There’s a rather dramatic scene where Steve Carell’s character barges into the office of a Moody’s executive, when he realizes that they’ve been rubber-stamping the packaging of high-risk mortgages as top grade investment products by big American banks.
Which brings us to the role of ratings agencies — they exist to assess the credit-worthiness of financial institutions that issue debt. Like Canadian banks. Their marking system assigns a grade, such as AAA or CCC, which act as an indication to buyers of debt how likely they are to be paid back.
Moody’s justification for downgrading Canadian banks is because it feels that Canadians are over-leveraged and might not have the ability to meet monthly credit payments in the event that interest rates go up, or the economy suffers a recession. While banks certainly do make a large chunk of money off interest charges, they rely upon a borrower’s ability to pay back debt in a timely manner in order to continue having the cash to keep lending money.
“Debt levels are beyond the usual risk models in place to determine whether businesses could withstand a crisis,” said a statement issued by Moody’s on Wednesday.

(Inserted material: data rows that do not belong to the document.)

| compound | symmetry | case | functional | remark | result |
|---|---|---|---|---|---|
| CoSi2 | Fm-3m | Na diffusion via vacancies, replacing silicon, with a silicon-site vacancy as its partner | r²SCAN | not checked against measurements; activation energies built on it missed their lab check | barrier to long-range 3D migration 2.88 eV; highest transition-state energy among the impurity hops, referenced to the ground-state impurity–vacancy complex 2.88 eV |
| W(CO)3 adsorbed on the W(110) surface | - | - | optB88-vdW//rev-vdW-DF2 | the same calculation in rev-vdW-DF2 missed its lab check | E_form using solid W and CH4, H2O and H2 gases as references 3.15 eV |
| amorphous InGaZnO4 of low density (4.75 g/cm³) | - | In atom (bonded to 5 O; 2.68 Å from the defect) at interstitial H (charge -1; as a hydroxyl; nearest metals Zn at 2.6 Å, In at 2.7 Å, Ga at 2.7 Å, Zn at 2.8 Å and Ga at 2.9 Å) | HSE06 on r2SCAN geometries | such values missed their lab check, which had only other elements; a learned potential made the glass; metals trap two of the electrons, and in HSE06 such forms are almost never as stable as charge +1; includes a lasting rearrangement of the glass | ¹¹⁵In C_Q 134 MHz |
| graphite(0001) surface | - | one impact of a neutral 5 eV Ar atom, θ_i = 60° from the normal, impact parameters b_1 = 1.80 Å and b_2 = 0.95 Å (both top-layer C), T_s = 0 K, at F_max on the projectile | RPBE on r2SCAN geometries | not checked against measurements; one trajectory, not a mean | potential energy referenced to the undisturbed surface and a distant projectile 1.04 eV |
| reaction TaOBr(g) → TaBr(g) + O(g) | - | - | CCSD(T)//ωB97X-D3(BJ) | not checked against measurements; a ground state's spin is unsure | bond dissociation energy at 0 K 7.94 eV |
| O-deficient Sn-doped monoclinic Hf0.5Zr0.5O2 (P21/c), 6.25% of cations replaced by Sn and 1.56% of O sites vacant without charge compensation | - | fully relaxed, single Hf15Zr15Sn2O63 SQS | HSE06 | not checked against measurements | calculated bandgap (counting any defect levels) 3.54 eV |
| the reaction Al(CH3)* → Al* + CH3* on Ru(0001) | - | - | rev-vdW-DF2 | this method missed its lab check | activation energy (E_a) relative to the adsorbed reactant state 0.79 eV |
| reactant complex for gas-phase abstraction from AlF3 by SiH3 to give AlF2 and SiH3F | - | doublet spin state | r2SCAN-D4//ωB97X-D3(BJ) | not checked against measurements | ΔH(298 K) relative to separated reactants -44.4 kJ/mol |
| thermal ALD of Al3Sc on Al/Sc-terminated Al3Sc(111) from Sc(MeCp)3, then Al(C2H5)3 | - | doses: 10 Pa for 2 s then 100 Pa for 10 s, with 5 s purges | a mean-field microkinetic model on optB88-vdW//rev-vdW-DF2 (worse than guessing on published processes) | this model missed its lab check; growth from the precursor alone may be false; the precursor already loosens a ligand as it lands; the model has no sink for the precursor's carbon, so any that stays limits growth; the cycles deposit an excess of the co-reactant's metal, with solid C favoured; the co-reactant alone keeps depositing its own metal; the precursor alone deposits more if its residues can form a compound | net Al growth per cycle at 400 °C 7.5 atoms/nm²; net Sc growth per cycle at 400 °C 0.00 atoms/nm² |
| methyl-terminated OSG (SiCOH) with Me/Si ≈ 0.67 (Si27C18O45H54 cell) | - | one triplet O2 molecule, most stable site in a single supercell, center 2.67 Å from the nearest unperturbed host atom, shortest guest–host distance d(O–H) = 2.61 Å | rev-vdW-DF2 on r2SCAN+rVV10 geometries | not checked against measurements; the glass is a bond-switching model; the search can miss sites where the gas takes an electron or reacts | incorporation energy E_inc (free-gas reference, negative means bound) -0.23 eV |
| initially bare amorphous HfO2, after adsorbing 5.0 HBr per nm² | - | 1.20 nm² cell | r2SCAN+rVV10 | a rebuilt layer, which a real surface needn't reach; from a provisional projection; one patch of a glass that a learned potential made | mean O–Hf back-bond ICOHP on the unmodified surface (bonds that stay intact, surface O later lifted and bonded to 1 added H) -5.12 eV; mean ICOHP per surviving O–Hf back bond on the modified surface (lifted surface O bonded to 1 of the added H atoms) -4.52 eV |
| gaseous SiF2Cl | - | name: chlorodifluorosilyl radical | CCSD(T)//ωB97X-D3(BJ) | - | AIE 8.52 eV; EA_ad 2.63 eV |
| Si-I | - | Ir(Si) defect, in the q = +1 charge state | PBEsol | from a small supercell, whose images affect the defect strongly | iridium–silicon distance for the 4 closest silicon neighbors 2.32 Å; Ir–Si stretching force constant for the 4 nearest Si neighbors 10.3 eV/Å² |
| an isolated pair of neutral Y and In atoms | - | lowest electronic state found, spin-unrestricted | scalar-relativistic MP2 | unlike r2SCAN's | net number of unpaired electrons at 1.8 Å 0.00; net number of unpaired electrons at 2 Å 0.00 |
| methylated a-SiO2 slab modeling SiOCH, bearing 2.8 Si-CH3 groups and 1.4 OH groups per nm² | - | reaction O-H* + SiPh(OMe)3 → O-SiPh(OMe)2* + MeOH (SiPh(OMe)3 = trimethoxy(phenyl)silane), 1.45 nm² supercell, gas pressure 10 Pa | transition-state theory on ωB97M-V//r2SCAN+rVV10 | r2SCAN+rVV10 missed its lab check on sticking probabilities; one patch of a glass that a learned potential made; the slab may have a lower form | log10(net TOF / s⁻¹) at 150 °C, without competing reactions -6.4; log10(net TOF / s⁻¹) at 250 °C, without competing reactions -6.1; log10(net TOF / s⁻¹) at 350 °C, without competing reactions -5.8; log10(net TOF / s⁻¹) at 450 °C, without competing reactions -5.5 |
| Rh self-diffusion along the Σ3 (111)[1-10] symmetric tilt grain boundary in fcc Rh | - | - | r²SCAN | this method missed its lab check | V_Rh formation energy 1.62 eV; formation energy of the Rh self-interstitial atom (SIA) 6.41 eV |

The last time Canadian banks were hit with a downgrade was back in 2013, when Moody’s lowered its ratings one notch for six Canadian banks, with the exception of RBC. Interestingly enough, the reasons for the downgrade were the same — unsustainable levels of consumer debt, and escalating home prices. Four years later, and Canadian banks are still on a lending rampage, sustained almost entirely by low interest rates and continued demand for debt.
Now keep in mind that on a global scale, there’s an incredible amount of trust in Canadian banks, mostly because of the way they weathered the 2008 financial crisis. To some extent, the impact of a lower credit rating only mildly affects banks — sure, the heightened risk factor will increase the bank’s cost of doing business, but that will inevitably be passed down to the consumer in the form of higher interest rates or fees.
The highest rating for a bank, representing minimum credit risk is Aaa. Then you have Aa1, Aa2, Aa3, etc. Five of the six banks dropped from an Aa3 to A1. TD Bank was lowered from Aa1 to Aa2. These markers are still considered well above investment grade, which means that major investors should continue to view Canadian banks as safe avenues to park their holdings.
The one and only near-term factor that will indicate the real credit-worthiness of Canadian banks is when interest rates finally start to go up, and Canadians’ feel the pinch of that higher cost of borrowing. Until then, lower ratings or not, lending institutions will continue to thrive.